After less than two years on the job, Anchorage Police Chief Chris Tolley is retiring. The announcement was made Monday afternoon during a press conference at Anchorage Police Department (APD) headquarters.



Tolley was sworn in as chief in October 2015, replacing Mark Mew, a 30-year veteran of APD who spent over five years as chief of police.


Prior to taking the lead role at APD, Tolley spent 30 years with the Baltimore Police Department and the Drug Enforcement Agency.


In 2015, Tolley was tasked with “moving the police department forward,” as mayor Ethan Berkowitz said at the time.

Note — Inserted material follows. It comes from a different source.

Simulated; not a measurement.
{"formula": "GaV4Se8", "space_group": "F-43m", "property": "relaxed structure and ground state", "method": {"name": "r²SCAN", "program": "ABINIT 10.8.3", "in_general": "The crystal is relaxed with density functional theory in ABINIT, a plane-wave PAW code, using r²SCAN, a meta-GGA functional, with spin. DFT starts from a learned potential's guess (PET-MAD or PET-OMat) where that lies near the starting structure, and from the starting structure too where the guess goes far. A few collinear magnetic orders are tried wherever a moment survives, and the relaxation keeps the starting symmetry unless such an order lowers it. All this is at 0 K, for perfectly ordered crystals, without zero-point energy, spin–orbit coupling, a Hubbard U or long-range dispersion forces. ABINIT's PAW files are the JTH set, which was made with PBE.", "caveats": ["In our tests r²SCAN made most magnetic metals' net moments too large, a few by over half. A weak moment can be several times too large, and even a large one may not be real.", "The ground state's runs didn't search the filling of the open d or f shell, so a state of lower energy, perhaps with a gap, may have been missed."]}, "notes": ["In our tests r²SCAN made most magnetic metals' net moments too large, a few by over half. A weak moment can be several times too large, and even a large one may not be real."], "caution": "Some of these results are doubtful; see the notes after them.", "structure": {"cell": {"a": 10.207}, "sites": [["Ga", "4a", 0, 0, 0], ["V", "16e", 0.3959, 0.3959, 0.3959], ["Se", "16e", 0.1365, 0.1365, 0.1365], ["Se", "16e", 0.6308, 0.6308, 0.6308]], "relaxed_in": "r²SCAN", "starting_structure": "a measured one from the Crystallography Open Database", "before_relaxation": {"space_group": "F-43m", "cell": {"a": 10.135}, "sites": [["Ga", "4a", 0, 0, 0], ["V", "16e", 0.3966, 0.3966, 0.3966], ["Se", "16e", 0.1363, 0.1363, 0.1363], ["Se", "16e", 0.6322, 0.6322, 0.6322]]}}, "values": {"volume_Å3_per_atom": 20.45, "density_g_per_cm3": 5.65, "formation_energy_eV_per_atom": -0.92, "band_gap_eV": 0.0, "magnetic_order": "ferromagnetic", "net_spin_moment_μB_per_formula_unit": 5.0, "largest_atomic_spin_moment_μB": 1.28}, "measured": ["Measured at an unlisted temperature: a = 10.135 Å (Haeuseler et al., International Journal of Inorganic Materials 3, 409, 2001; COD 1526225). The relaxed volume is 2.1% larger. In the measured cell, the relaxed fractional coordinates put every atom within 0.03 Å of its measured place."], "notes_on_the_results": {"notes": ["Relaxed GaV₄Se₈: space group F-43m, 13 atoms in the primitive cell, 20.45 Å³ per atom, 5.65 g/cm³", "Neighbours: Ga has 4 Se at 2.41 Å [GaSe₄ tetrahedron]. V has 6 Se (3 at 2.43 and 3 at 2.69 Å) and 3 V at 3.01 Å [VSe₆ octahedron, uneven bonds, angles 75 to 102°]. Se1 has 1 Ga at 2.41 Å and 3 V at 2.69 Å. Se2 has 3 V at 2.43 Å.", "Formation energy: −0.920 eV per atom, from α-Ga (space group Cmce), bcc V (space group Im-3m) and trigonal Se (space group P3_121).", "Magnetism: ferromagnetic, with a net moment of 5.00 μB per formula unit (μ₀M = 0.219 T). The moments within atomic spheres, whose radii are about 0.4 of each atom's shortest bond and so grow with it, are V 1.28, Se1 −0.07, Se2 −0.13 μB.", "This is the lowest state found from six collinear starts. On the structure relaxed from parallel spins, rougher runs with fewer k-points give the states these energies in meV per V, by the share of V–V pairs that are opposed: parallel, 0; 2/3 at 3.01 Å, none at 4.21 Å and 2/3 at 6.28 Å, +100; 2/3 at 3.01 Å, 2/3 at 4.21 Å and 1/3 at 6.28 Å, +109; 2/3 at 3.01 Å, 2/3 at 4.21 Å and 2/3 at 6.28 Å, +114. With each relaxed and with the full k-points, the best other state lies 46 meV per V higher. The list leaves out further states, from +157 up.", "The V ions lie on a symmetry axis with their d level partly filled, and no run started from a Jahn–Teller distortion that alternates from ion to ion. So r²SCAN could have missed a gap that needs such a distortion, or an order of the orbitals or charges.", "Band gap (r²SCAN): none, or under 0.05 eV, as the valence and conduction bands touch or nearly do. They are at most 0.01 eV apart, and the search goes no further. The density of states at the Fermi level, averaged over about 0.1 eV, is 0.07 per eV per atom. Its spin polarisation is 70%, in favour of the minority spin. It is a half-metal: the majority spin has a gap of 1.04 eV, with the Fermi level 0.86 eV above the gap's lower edge. But the average reaches an edge of that gap, so the polarisation isn't a half-metal's 100% in the other spin, and the crystal may only be near one."]}, "run_times": {"this_calculation": ["ABINIT, r²SCAN single point, 11 runs: from 2.3 min (13 atoms, 5×5×5 k-mesh, light settings) to 71 min (26 atoms, 108 k-points, spin-polarised) on 16 vCPUs, summing to 4.3 h.", "The learned potential PET-OMat, finite-difference Hessian to precondition DFT's relaxation, 3 runs: from 12 s (13 atoms) to 16 s (26 atoms) on 4 vCPUs (AMD EPYC), summing to 40 s.", "ABINIT, r²SCAN relaxation, 3 runs (spin-polarised): from 18 min (13 atoms, 5×5×5 k-mesh, 4 steps) to 7.3 h (26 atoms, 36 k-points, 10 steps) on 16 vCPUs, summing to 10 h.", "ABINIT, r²SCAN single point with band energies (13 atoms, 6×6×6 k-mesh, bands at 91 k-points, spin-polarised): 19 min on 16 vCPUs (AMD EPYC).", "Together these used 233 vCPU-hours."]}}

While the department has made pushes during Tolley’s time to hire more officers and increase neighborhood foot patrols, Anchorage saw its deadliest year in 2016, with a record 30 homicides.


Tolley will be replaced by Capt. Justin Doll, who has been with Anchorage Police since 1996.


“Chris Tolley has led the way rebuilding APD. I thank him and his family for strengthening Anchorage. Captain Doll’s knowledge of the department and city will lead a rebuilt APD to a higher level of service,” Mayor Ethan Berkowitz said Monday. “Chief Tolley had delayed his retirement in order to become police chief. Captain Doll took that time to get ready and understand what it would take to be a chief, and, we’ve hit the point where he’s ready to step into command and Chief Tolley can take a well-deserved retirement.”


During his tenure with APD, Doll has served as a patrol officer, field training officer, SWAT team member, bomb technician and most recently as commander of the homicide and robbery/assault detective units, according to a press release from APD. 


“I was really happy to have Chief Tolley’s leadership for a period in time, I thought it was very healthy for the department to have somebody from the outside for awhile and bring in some new ideas, and with that being said, I think we’re now poised to have somebody that’s come up from within the ranks and really understands the nuts and bolts of the police department,” said one of Captain Doll’s colleagues on his promotion to chief.


Earlier this year, APD announced it was instituting a three-point plan to deal with an increase in homicides, property crime and vehicle thefts:



  1. Refocus the department’s CAP and vice teams on the city’s drug problem. CAP is going to work on street level distribution. Vice is going to work on long-term drug investigations.

  2. Redeploy. The department used crime statistics to figure out where most of the “shots fired” calls come from and will increase patrols in those areas.

  3. Expanded foot patrols to three neighborhoods: Spenard, Fairview and Mountain View.


Though he did not comment directly on APD’s three-prong plan in Spenard, Fairview and Mountain View, Captain Doll said, “Once we get closer to that transition point, we’ll definitely be talking to the community about that as well, letting residents know what we intend to do. But I definitely want a chance to sit down and talk about it with the command staff first.”


The change of command ceremony will take place on June 30.